The quadratic $y=kx^2+(3k-1)x-1$ and the straight line $y=(k+1)x-11$ meet. Find the range of value(s) of $k$ such that the line is a tangent to the curve.
Got this question for school. Seems really simple and it's a non-calculator question but I'm not sure how to go about it.
Given curve $y=kx^2+(3k-1)x- 1$ and curve $y=(k+1)x-11$ are intersect each
other exactly at one ponit (Means only one value of $x$ and Corrosponding value of $y$)
which is also called Condition of tangency.

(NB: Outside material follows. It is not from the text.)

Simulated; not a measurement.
{"reaction": "MoI2 → MoI + I", "what": "Loss of I from molybdenum diiodide as a radical, in the gas", "about": "Each species is calculated as one uncharged molecule in vacuum, in its lowest form found, whatever its form in a real solid, liquid or vapour. Molecules are chosen to fill series, and some have never been made.", "series": ["Loss of I from MI2 as a radical, in the gas", "Loss of X from MoX2 as a radical, in the gas", "Loss of I from MoIₙ as a radical, in the gas"], "method": {"program": "The DFT code, in Gaussian basis sets, with all electrons and scalar relativity (X2C).", "structures": "Shapes, conformers and spins were searched with the learned potential OrbMol-v2. The lowest few of each spin were then relaxed in PBE0-D3(BJ), which also gave the harmonic vibrations. That used x2c-TZVPPall on C and H, and the energies' basis on other atoms.", "energies": "Single points on those structures, each with a search for lower electronic states, in x2c-TZVPPall (quadruple zeta from K on) with added diffuse functions, and with no counterpoise correction. Open shells are unrestricted, and so is a singlet where that lowers it. Each species has the spin that is lowest in ωB97M-V, which is the main method. ωB97M(2) is a double hybrid. Its second-order term can fail badly for a partly filled d shell, above all in the first row.", "CCSD(T)": "On restricted Hartree–Fock orbitals, in x2c-TZVPPall, plus MP2's change on going to x2c-QZVPPall with added diffuse functions. Hf to Hg instead have cc-pwCVTZ-PP and cc-pwCVQZ-PP, with core potentials. The valence is correlated, with any shells just under it, and the rest is frozen. It isn't extrapolated to a complete basis.", "thermal_terms": "An ideal gas at 1 bar, of rigid rotors with PBE0-D3(BJ)'s unscaled harmonic vibrations. The entropy of modes under about 100 cm⁻¹ is damped by Grimme's formula. Only one conformer counts, so entropies and free energies of floppy molecules are rough. All the methods share these terms, and the spin–orbit shift.", "charges_and_bond_orders": "Intrinsic charges and spin populations come from the DFT code's own form of intrinsic atomic orbitals, and bond orders are Wiberg–Mayer indices in similar orbitals.", "spin_orbit_coupling": "Its shift is that of self-consistent two-component PBE0, in a triple-zeta basis with spin–orbit core potentials on heavy atoms. A light degenerate radical has its first-order lowering instead, and a free F, Cl or Br atom has its hydride's shift plus that lowering (an atom's from the DFT code's built-in PBE atom)."}, "check_against_measurements": "On 30 measured transition metals' bond enthalpies (nearly all to F, Cl or methyl, and none of them to Zr or Hf), ωB97M-V is off by a mean of 18 kJ/mol (4.8%), and passes the marks that were set beforehand. Its changes between like molecules are 23% off, and 47 of the 49 clear ones have the right sign. The other methods' mean errors are PBE0-D3(BJ) 3.7%, r²SCAN-D4 6.2%, ωB97M(2) 5.3%, CCSD(T) 3.8% on 25. CCSD(T)'s leaves out 1 case with a free Cu atom or opposed spins, withheld by a rule made after this check showed that such values can be far off.", "check_of_the_search": "Of 139 random reactions that were searched again, with 2.5 times the effort and other random starts, 0 of 263 species and 2 of 32 saddles came out over 4 kJ/mol lower. The largest fall in a barrier was 41 kJ/mol (13%). The reaction enthalpies moved by a mean of 0.1 kJ/mol (0.04%). That leaves out 1 whose repeat hadn't ended.", "products_less_reactants": {"enthalpy_at_298_K_kJ_per_mol": {"ωB97M-V": 235.0, "PBE0-D3(BJ)": 246.8, "r²SCAN-D4": 250.9, "ωB97M(2)": 254.9, "CCSD(T)": 249.8}, "agreement": "The 5 values agree on its sign. They span 20 kJ/mol, or 9% of ωB97M-V's.", "its_parts_kJ_per_mol": {"ωB97M-V electronic energy": 265.9, "spin–orbit shift": -30.7, "PBE0-D3(BJ) zero-point energy": -1.6, "heating to 298 K": 1.4}, "PBE0-D3(BJ)_entropy_at_298_K_J_per_mol_K": 109, "ωB97M-V_Gibbs_energy_at_1_bar_kJ_per_mol": {"298 K": 202, "500 K": 179, "700 K": 156}, "D3(BJ)_dispersion's_part_of_PBE0's_value_kJ_per_mol": 6.9}, "the_broken_bond_in_PBE0-D3(BJ)": {"ligand": "I", "distances_Å": {"Mo–I": 2.604}, "bond_order": 1.01, "relaxed_force_constant_N_per_m": 169, "ligand's_intrinsic_charge_e": -0.33, "ligand's_Bader_charge_e": -0.45, "electronic_energy_to_part_the_unrelaxed_fragments_kJ_per_mol": 278, "their_relaxation_afterwards_kJ_per_mol": {"the rest": 0, "the ligand": 0}}, "ceilings_on_the_rate": {"method": "A rough ceiling, as no path was searched: the equilibrium constant, times the rate at which the two products would rejoin if every collision of hard spheres 5 Å across did so, and at most kT/h. A barrier to rejoining, a change of spin or the need to line up makes the real rate lower, perhaps by powers of ten. It's the forward rate alone, in the high-pressure limit, so a small molecule at a reactor's pressure can be far slower, and a surface far faster. The rates aren't checked against measurements, and an error of 10 kJ/mol changes one 8-fold at 300 °C. The methods share their entropies, whose error can be tenfold too, and isn't in the spread.", "200 °C": {"log10_of_the_rate_per_s": {"ωB97M-V": -10.5, "PBE0-D3(BJ)": -11.8, "r²SCAN-D4": -12.3, "ωB97M(2)": -12.7, "CCSD(T)": -12.1}, "spread_across_methods_in_powers_of_ten": 2.2, "in_ωB97M-V": {"set_by": "the products' parting", "ΔH_kJ_per_mol": 235, "log10_of_the_prefactor_of_exp(−ΔH/RT)_per_s": 15.4}}, "300 °C": {"log10_of_the_rate_per_s": {"ωB97M-V": -6.0, "PBE0-D3(BJ)": -7.1, "r²SCAN-D4": -7.4, "ωB97M(2)": -7.8, "CCSD(T)": -7.3}, "spread_across_methods_in_powers_of_ten": 1.8, "in_ωB97M-V": {"set_by": "the products' parting", "ΔH_kJ_per_mol": 235, "log10_of_the_prefactor_of_exp(−ΔH/RT)_per_s": 15.4}}, "400 °C": {"log10_of_the_rate_per_s": {"ωB97M-V": -2.8, "PBE0-D3(BJ)": -3.7, "r²SCAN-D4": -4.0, "ωB97M(2)": -4.4, "CCSD(T)": -4.0}, "spread_across_methods_in_powers_of_ten": 1.5, "in_ωB97M-V": {"set_by": "the products' parting", "ΔH_kJ_per_mol": 235, "log10_of_the_prefactor_of_exp(−ΔH/RT)_per_s": 15.4}}}, "species": [{"species": "MoI2", "name": "molybdenum diiodide", "formula": "I2Mo", "spin": "quintet", "⟨S²⟩_in_ωB97M-V": 6.033, "spins_tried": ["singlet", "triplet", "quintet"], "starts_relaxed": {"by the learned potential": 26, "by DFT, until clearly higher": 9}, "in_PBE0-D3(BJ)": {"bonds_to_the_centre": [{"ligand": "I", "count": 2, "distances_Å": {"Mo–I": 2.604}, "bond_order": 1.01, "relaxed_force_constant_N_per_m": 169, "ligand's_intrinsic_charge_e": -0.33}], "angles_degrees": {"I–Mo–I": [127]}, "centre's_charge_e": {"intrinsic": 0.65, "Bader": 0.9}, "centre's_intrinsic_spin_population": 4.04, "dipole_moment_D": 2.48, "highest_filled_level_eV": -6.49, "orbital_gap_eV": 2.66, "zero_point_energy_kJ_per_mol": 2.9, "entropy_at_298_K_J_per_mol_K": 350, "strongest_harmonic_infrared_bands_[cm⁻¹,km/mol]": [[194, 6], [260, 45]], "atoms_Å": "Mo 0.000 0.000 0.000; I 2.487 -0.024 0.770; I -1.118 1.745 -1.576"}}, {"species": "MoI", "name": "molybdenum monoiodide", "formula": "IMo", "spin": "sextet", "⟨S²⟩_in_ωB97M-V": 8.765, "spins_tried": ["doublet", "quartet", "sextet"], "starts_relaxed": {"by the learned potential": 30, "by DFT, until clearly higher": 3}, "in_PBE0-D3(BJ)": {"bonds_to_the_centre": [{"ligand": "I", "count": 1, "distances_Å": {"Mo–I": 2.633}, "bond_order": 0.96, "relaxed_force_constant_N_per_m": 148, "ligand's_intrinsic_charge_e": -0.41}], "centre's_charge_e": {"intrinsic": 0.41, "Bader": 0.52}, "centre's_intrinsic_spin_population": 5.01, "dipole_moment_D": 4.84, "highest_filled_level_eV": -6.05, "orbital_gap_eV": 3.24, "zero_point_energy_kJ_per_mol": 1.3, "entropy_at_298_K_J_per_mol_K": 278, "strongest_harmonic_infrared_bands_[cm⁻¹,km/mol]": [[214, 15]], "atoms_Å": "Mo 0.000 0.000 0.000; I -2.617 -0.140 -0.256"}}, {"species": "I", "name": "iodine atom", "formula": "I", "smiles": "[I]", "spin": "doublet", "⟨S²⟩_in_ωB97M-V": 0.753}], "run_times": ["search over shapes, conformers and spins, with the learned potential OrbMol-v2, 2 runs (2 to 3 atoms): 8 to 14 s each on 4 vCPUs (AMD EPYC).", "PBE0-D3(BJ) relaxations and vibrations, in the DFT code, 3 runs (1 to 3 atoms): 6 to 2,644 s each on 4 vCPUs (AMD EPYC).", "single points in four functionals, with PBE0's charges and bond orders, in the DFT code, 3 runs (1 to 3 atoms): 7 to 114 s each on 4 vCPUs (AMD EPYC).", "PBE0 single points without and with spin–orbit coupling, in the DFT code, 3 runs (1 to 3 atoms): 4 to 39 s each on 4 vCPUs (AMD EPYC).", "CCSD(T) in a triple-zeta basis, and MP2 in a quadruple-zeta one, in the DFT code, 2 runs (2 to 3 atoms): 26 to 127 s each on 8 vCPUs (AMD EPYC).", "CCSD(T) in a triple-zeta basis, and MP2 in a quadruple-zeta one, in the DFT code (1 atoms): 5 s on 4 vCPUs (AMD EPYC).", "PBE0-D3(BJ) single points of the two unrelaxed fragments, in the DFT code (2 atoms): 8 s on 4 vCPUs (AMD EPYC)."]}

So Equating $y\;,$ We get $$kx^2+(3k-1)x-1 = (k+1)x-11$$
So $$\displaystyle kx^2+2(k-1)x+10=0\Rightarrow x=\frac{-2(k-1)x\pm\sqrt{4(k-1)^2-4\cdot k\cdot 10}}{2k}$$
Now for only one value of $x\;,$ We have $$\displaystyle 4(k-1)^2-4\cdot k\cdot 10=0$$
So $$\displaystyle(k-1)^2-10k=0\Rightarrow k^2-12k+1=0\Rightarrow k = \frac{12\pm\sqrt{140}}{2} = 6\pm \sqrt{35}$$